• [WHAT THE TASK REQUIRES] When the line containing "LaYbH2O4 (No. 6), biaxially" appears in the entries below, begin printing there and stop after the line containing "Ag3BiGa2Se6 (I-4), on"; print each of those lines exactly and no other line.

• [RECORDS PROVIDED]
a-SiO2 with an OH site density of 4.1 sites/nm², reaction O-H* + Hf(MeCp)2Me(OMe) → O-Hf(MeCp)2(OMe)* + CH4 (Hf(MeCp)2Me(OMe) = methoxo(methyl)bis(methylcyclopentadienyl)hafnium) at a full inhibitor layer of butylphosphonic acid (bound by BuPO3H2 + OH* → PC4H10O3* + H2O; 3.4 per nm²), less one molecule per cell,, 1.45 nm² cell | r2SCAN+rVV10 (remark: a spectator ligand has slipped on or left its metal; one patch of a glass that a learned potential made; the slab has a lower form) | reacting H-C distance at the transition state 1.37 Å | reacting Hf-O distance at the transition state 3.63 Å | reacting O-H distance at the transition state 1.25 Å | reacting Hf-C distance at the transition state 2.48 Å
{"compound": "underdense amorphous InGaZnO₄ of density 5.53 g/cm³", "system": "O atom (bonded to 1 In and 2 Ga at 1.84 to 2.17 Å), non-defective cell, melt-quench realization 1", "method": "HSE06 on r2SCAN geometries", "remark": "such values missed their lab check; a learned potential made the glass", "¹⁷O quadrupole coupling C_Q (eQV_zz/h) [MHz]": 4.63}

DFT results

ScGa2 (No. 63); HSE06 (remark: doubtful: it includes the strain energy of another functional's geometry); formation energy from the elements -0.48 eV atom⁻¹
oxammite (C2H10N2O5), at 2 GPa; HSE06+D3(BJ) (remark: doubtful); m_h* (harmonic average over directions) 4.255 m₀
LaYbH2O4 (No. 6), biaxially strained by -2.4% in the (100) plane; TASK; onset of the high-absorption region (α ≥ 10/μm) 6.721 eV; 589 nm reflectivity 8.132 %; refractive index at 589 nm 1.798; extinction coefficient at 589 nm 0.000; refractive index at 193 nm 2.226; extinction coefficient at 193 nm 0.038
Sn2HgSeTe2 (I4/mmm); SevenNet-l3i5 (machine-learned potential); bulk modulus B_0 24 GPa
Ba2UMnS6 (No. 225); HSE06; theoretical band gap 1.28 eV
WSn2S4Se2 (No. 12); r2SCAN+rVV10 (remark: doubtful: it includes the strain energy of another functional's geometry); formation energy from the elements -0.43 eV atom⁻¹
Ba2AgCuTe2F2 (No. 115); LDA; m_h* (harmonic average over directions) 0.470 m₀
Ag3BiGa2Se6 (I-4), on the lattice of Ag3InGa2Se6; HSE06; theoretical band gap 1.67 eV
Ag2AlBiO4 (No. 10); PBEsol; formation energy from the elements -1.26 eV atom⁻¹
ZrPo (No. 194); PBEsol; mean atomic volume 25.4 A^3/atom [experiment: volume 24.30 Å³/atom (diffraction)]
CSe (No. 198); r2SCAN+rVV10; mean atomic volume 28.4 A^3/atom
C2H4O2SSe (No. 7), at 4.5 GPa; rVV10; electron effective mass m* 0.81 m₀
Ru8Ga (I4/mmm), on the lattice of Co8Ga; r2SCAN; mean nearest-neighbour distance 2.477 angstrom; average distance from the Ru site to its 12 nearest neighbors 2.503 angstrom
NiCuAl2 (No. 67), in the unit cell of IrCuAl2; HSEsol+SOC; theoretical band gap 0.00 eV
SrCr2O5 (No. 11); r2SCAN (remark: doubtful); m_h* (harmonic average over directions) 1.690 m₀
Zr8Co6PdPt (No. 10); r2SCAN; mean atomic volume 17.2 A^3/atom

• [RESULT OF THE EXERCISE]
LaYbH2O4 (No. 6), biaxially strained by -2.4% in the (100) plane; TASK; onset of the high-absorption region (α ≥ 10/μm) 6.721 eV; 589 nm reflectivity 8.132 %; refractive index at 589 nm 1.798; extinction coefficient at 589 nm 0.000; refractive index at 193 nm 2.226; extinction coefficient at 193 nm 0.038
Sn2HgSeTe2 (I4/mmm); SevenNet-l3i5 (machine-learned potential); bulk modulus B_0 24 GPa
Ba2UMnS6 (No. 225); HSE06; theoretical band gap 1.28 eV
WSn2S4Se2 (No. 12); r2SCAN+rVV10 (remark: doubtful: it includes the strain energy of another functional's geometry); formation energy from the elements -0.43 eV atom⁻¹
Ba2AgCuTe2F2 (No. 115); LDA; m_h* (harmonic average over directions) 0.470 m₀
Ag3BiGa2Se6 (I-4), on the lattice of Ag3InGa2Se6; HSE06; theoretical band gap 1.67 eV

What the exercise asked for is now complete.